Plaintiff owns a landlocked parcel abutting defendants' property. In 1985, to resolve his action to establish an easement by necessity, plaintiff entered into a settlement agreement with three of defendants' predecessors in title, including Charles Farrell. The settlement agreement created a right-of-way in favor of plaintiff over what is now defendants' property. Pursuant to that agreement, in 1990 Farrell obtained a survey of his property containing a proposed subdivision and filed the map in the County Clerk's office. The survey laid out a future public road that would form part of the right-of-way discussed in the settlement agreement, as well as a 90-foot easement connecting plaintiff's property to this proposed road. Only approximately one third of that road was ever built because Farrell abandoned his subdivision plans after completing only four of 15 proposed homes.

In 2004, Farrell sold his remaining property to defendants, who had notice of plaintiff's easement rights. Defendants built a house on their property, partially within the portion of unimproved land designated on the survey map for the future public road. When defendants saw plaintiff on their property and forbade him from further access, he commenced this action seeking, among other things, to determine his easement rights and remove the house and other structures from his right-of-way.
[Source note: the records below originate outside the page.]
Ba₂HgLaS₄ (space group P2/m, No. 10)
functional: ML-r²SCAN+rVV10
bulk modulus B: 47 GPa

Mg3Au2Ga2 (space group R-3m)
functional: ML-r²SCAN
bulk modulus B: 72 GPa

RhPS (space group Pca2₁, No. 29)
functional: ML-r²SCAN
bulk modulus B: 168 GPa

La3Co2In4 (space group P-6)
functional: ML-r²SCAN
bulk modulus B: 61 GPa

Mg₂O(CO₄) (space group I4₁/amd, No. 141)
functional: ML-r²SCAN+U
bulk modulus B: 101 GPa

NiCrTe₄ (space group C2/m, No. 12)
functional: ML-r²SCAN+rVV10
bulk modulus B: 35 GPa

Y₆BiSb₅ (space group C2/m, No. 12)
functional: ML-r²SCAN+rVV10
bulk modulus B: 65 GPa

Al₄Cu₃Rh (space group I4/mmm, No. 139)
functional: ML-r²SCAN
bulk modulus B: 149 GPa

La₃Zn₃Bi₃Pd₁₃RuPt₂ (space group P-62m, No. 189)
functional: ML-r²SCAN
bulk modulus B: 124 GPa

CaHo₂In₃ (space group P4/mmm, No. 123)
functional: ML-r²SCAN
bulk modulus B: 54 GPa

Cs₃Zr₂₈Ga₇Cu₇Hg₈ (space group P4/mmm, No. 123)
functional: ML-r²SCAN
bulk modulus B: 54 GPa

Nb₇Ga₁₁PbO₃₅ (space group C2, No. 5)
functional: ML-r²SCAN
bulk modulus B: 176 GPa

RhBi₂ (space group I4/mmm, No. 139)
functional: ML-r²SCAN+rVV10
bulk modulus B: 57 GPa

La₂NiCuGe₄ (space group Cccm, No. 66)
functional: ML-r²SCAN
bulk modulus B: 95 GPa

La₂Te₅O₁₃ (space group Fd-3m, No. 227)
functional: ML-r²SCAN+rVV10
bulk modulus B: 61 GPa

Ba2CaNb3Ga5Sn3 (space group P2)
functional: ML-r²SCAN
bulk modulus B: 66 GPa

{"formula": "La3Al2Si4", "sg": "C2/m, no. 12", "case": "neutral Si vacancy (V_Si), Si-rich regime", "xc": "ML-r²SCAN", "defect formation energy [eV]": 0.86}
{"formula": "Tl2ZrS3", "sg": "P-1, no. 2", "case": "Tl vacancy (V_Tl), growth conditions giving the lowest defect formation energy", "xc": "ML-r2SCAN+rVV10 with HSE06 band edges", "remark": "further charges may be stable", "formation energy with Fermi level in mid gap [eV]": -0.07}
{"formula": "NbSi3 on amorphous ZrO2 with 7 O/nm² between them", "xc": "ML-r²SCAN", "remark": "a learned potential made the glass; this method failed a lab check", "effective work function [eV]": 3.95}
{"formula": "Cu(111) on LiTaO3(11−20) (lithium niobate structure)", "xc": "ML-r2SCAN+rVV10 with HSE06 band edges", "electron barrier [eV]": 1.35}
{"formula": "AlPdSb(101) surface", "sg": "Pnma, no. 62", "xc": "ML-r²SCAN", "surface energy [J/m²]": 0.59}
{"formula": "NaHF2(01-12) [R-3m]/AlAsO4(10-12) [P3121] heterojunction, fit 2", "xc": "ML-r2SCAN+rVV10 with HSE06 band edges", "valence offset (film less substrate) [eV]": -1.14}
{"formula": "Rh", "sg": "Fm-3m", "case": "(111) surface", "xc": "ML-r²SCAN", "adsorption energy of H by r2SCAN [eV]": -0.64}
{"formula": "CaLaPt2Zn2", "sg": "P-3m1", "xc": "ML-r²SCAN", "resistivity at 300 K [μΩ cm]": 27.8}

Estimates, from a fitted model

compound | ML-estimated elastic constant C11 [gigapascals]
Sr₀.₀₀₇Ca₀.₀₀₃Mg₀.₀₁Mn₀.₉₈CO₃ = 220
Sr₀.₀₅La₀.₉₅Ru₄Sb₁₂ = 180
Eu₃Tm₂Ni₂Sn = 71
Mn₂.₄₃Ca₀.₁₂Si₃Al₁.₉₈Fe₀.₄₇S₁.₈O₁₀.₂ = 200
KCsI₂ = 25
Ge₀.₂S₀.₈ = 34
CoW = 420
Ba₅N₃ = 53
YbCo₂Si₂Ir = 310
Al0.56Ga0.24Co6.32W0.88 = 280
WAu₄ = 240
RbCaCl₃ = 52
Al₇Mo₃ = 290
LiSbF4 = 45
Ca₀.₉₆Ba₀.₀₄S = 120
Bi₀.₂₇Sb₀.₇₃ (R3̄m, #166) = 80
Tb₀.₁Ho₀.₉PO₄ (I4₁/amd, #141) = 280
Fe₀.₄₈Ni₀.₅₂ = 260
Ni₂Ir = 360
RbEr₃ = 31
Mg₀.₉₉Mn₀.₀₁O₂H₂ = 160
SiAu = 150
K₀.₉₂RbAg₀.₀₈Cl₂ = 36
Dy₀.₉₈Pr₀.₀₂O₅.₈₇ = 59
Mn₄Pd₂₁ = 200
SrMg₅Rh = 76
Li₂Yb₂HgF₁₀ = 120
GaIr2 = 370
TeS = 24
TiB1.9109Zn0.0591 = 617
N₂Na₂Zr = 220
HoSnFe₁₁ (I4/mmm, #139) = 200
Predictions of a model fitted to DFT (not calculations):

When Cr₅B₃ (001) on top of Ni₃S₂ (101̄1) is calculated with ML-r2SCAN+rVV10 (remark: this method failed a lab check), the work of separation W_sep is 3.83 J m⁻².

Plaintiff moved for partial summary judgment declaring the [*2]validity of his easement, setting its boundaries as depicted in the 1990 survey and enjoining defendants from interfering with his use of and access to the right-of-way. Supreme Court granted the motion, finding that the settlement agreement and survey map created an easement. The court left for later determination the equitable considerations concerning the extent to which defendants' house encroaching on the easement may impair plaintiff's access to his property. Defendants appeal.
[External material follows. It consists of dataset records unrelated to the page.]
# Values estimated by a neural network for known or invented materials

Calculations on polar orthorhombic ZrO₂(110)/matlockite-type PbBrF(001) with ML-r2SCAN+rVV10 (remark: this method failed a lab check) yield a work of separation of 0.5 J/m².
With ML-r2SCAN+rVV10, we obtain for NaCl-type NdTe(100)/tetragonal NbP(101), coincidence cell 2 (remark: this method failed a lab check) a work of separation of 1.9 J/m².
Calculations on trigonal MgO₂H₂(0001)/hexagonal AgCoO₂(0001) with ML-r2SCAN+rVV10 (remark: this method failed a lab check) yield a work of separation of 0.9 J/m².
With ML-r2SCAN+rVV10, we obtain for R-3c Al2O3(01-12) on R-3m RbYS2(11-20), fit 2 (remark: this method failed a lab check) a work of separation of 0.8 J/m².
With ML-r2SCAN+rVV10, we obtain for A15 W(100)/hexagonal ZnO(112̄0) (remark: this method failed a lab check) a work of separation of 3.1 J/m².
Calculations on tetragonal Fe₂B(101)/monoclinic Cu₂SiSe₃(010) with ML-r2SCAN+rVV10 (remark: this method failed a lab check) yield a work of separation of 2.0 J/m².
Calculations on orthorhombic FeAl₃Si₂(110)/tetragonal TaAs(001) with ML-r2SCAN+rVV10 (remark: this method failed a lab check) yield a work of separation of 4.1 J/m².
Calculations on orthorhombic Sr₂Ge(001)/cubic La₂Hf₂O₇(110) with ML-r2SCAN+rVV10 (remark: this method failed a lab check) yield a work of separation of 0.9 J/m².
Calculations on tetragonal Ba₄As₂O(001)/orthorhombic perovskite CaMnO₃(010) with ML-r2SCAN+rVV10 (remark: this method failed a lab check) yield a work of separation of 2.3 J/m².
With ML-r2SCAN+rVV10, we obtain for body-centered cubic Na(110)/trigonal HfTe₂(0001) (remark: this method failed a lab check) a work of separation of 0.8 J/m².
Calculations on Fm-3m CeO2(111) on R-3c Ga2O3(01-12) with ML-r2SCAN+rVV10 (remark: this method failed a lab check) yield a work of separation of 1.7 J/m².
Calculations on β-Mg₂Si(110)/hexagonal HfB₂(112̄0), coincidence cell 3 with ML-r2SCAN+rVV10 (remark: this method failed a lab check) yield a work of separation of 2.7 J/m².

Supreme Court properly determined that plaintiff has an easement with boundary lines as laid out in the 1990 survey map. The settlement agreement created an easement by express grant, even though it did not state the precise location of the easement (see Wilcox v Reals, 178 AD2d 885, 886 [1991]; see also Willow Tex v Dimacopoulos, 68 NY2d 963, 965 [1986]). "The extent and nature of an easement must be determined by the language contained in the grant, aided where necessary by any circumstances tending to manifest the intent of the parties" (Hopper v Friery, 260 AD2d 964, 966 [1999] [citations omitted]; see Raven Indus., Inc. v Irvine, 40 AD3d 1241, 1242 [2007]). The settlement agreement specifically referenced a survey which was yet to be performed and provided plaintiff with a right-of-way over a road to be laid out as part of that survey. This was not a general description, which could permit the servient landowner to relocate the right-of-way, but indicated a fixed location for the right-of-way, namely the roadway and 90-foot easement laid out with metes and bounds descriptions on the forthcoming survey map (see Estate Ct., LLC v Schnall, 49 AD3d 1076, 1077-1078 [2008]; Wechsler v People, 13 AD3d 941, 943 [2004]; compare Chekijian v Mans, 34 AD3d 1029, 1031 [2006], lv denied 8 NY3d 806 [2007]; Chesnol v Gallagher, 283 App Div 911, 911 [1954]). Although the agreement notes that a temporary easement will be located "along a line mutually agreed upon" by the parties, this temporary location of the easement existed only pending completion of the survey and conveyance of the property from defendants' other predecessors in title to Farrell. Once the survey was completed, the specific description of the roadway and 90-foot easement laid out therein constituted the right-of-way expressly granted to plaintiff. Accordingly, plaintiff was entitled to partial summary judgment declaring that he possesses an easement as described in the settlement agreement and laid out in the 1990 survey map. Such a declaration delineating the easement is appropriate even though questions may remain concerning the equitable considerations related to defendants' encroachment on that easement (cf. Lang v Carroll, 24 AD3d 1078 [2005]).

Mercure, J.P., Spain, Rose and Stein, JJ., concur. Ordered that the order is affirmed, with costs.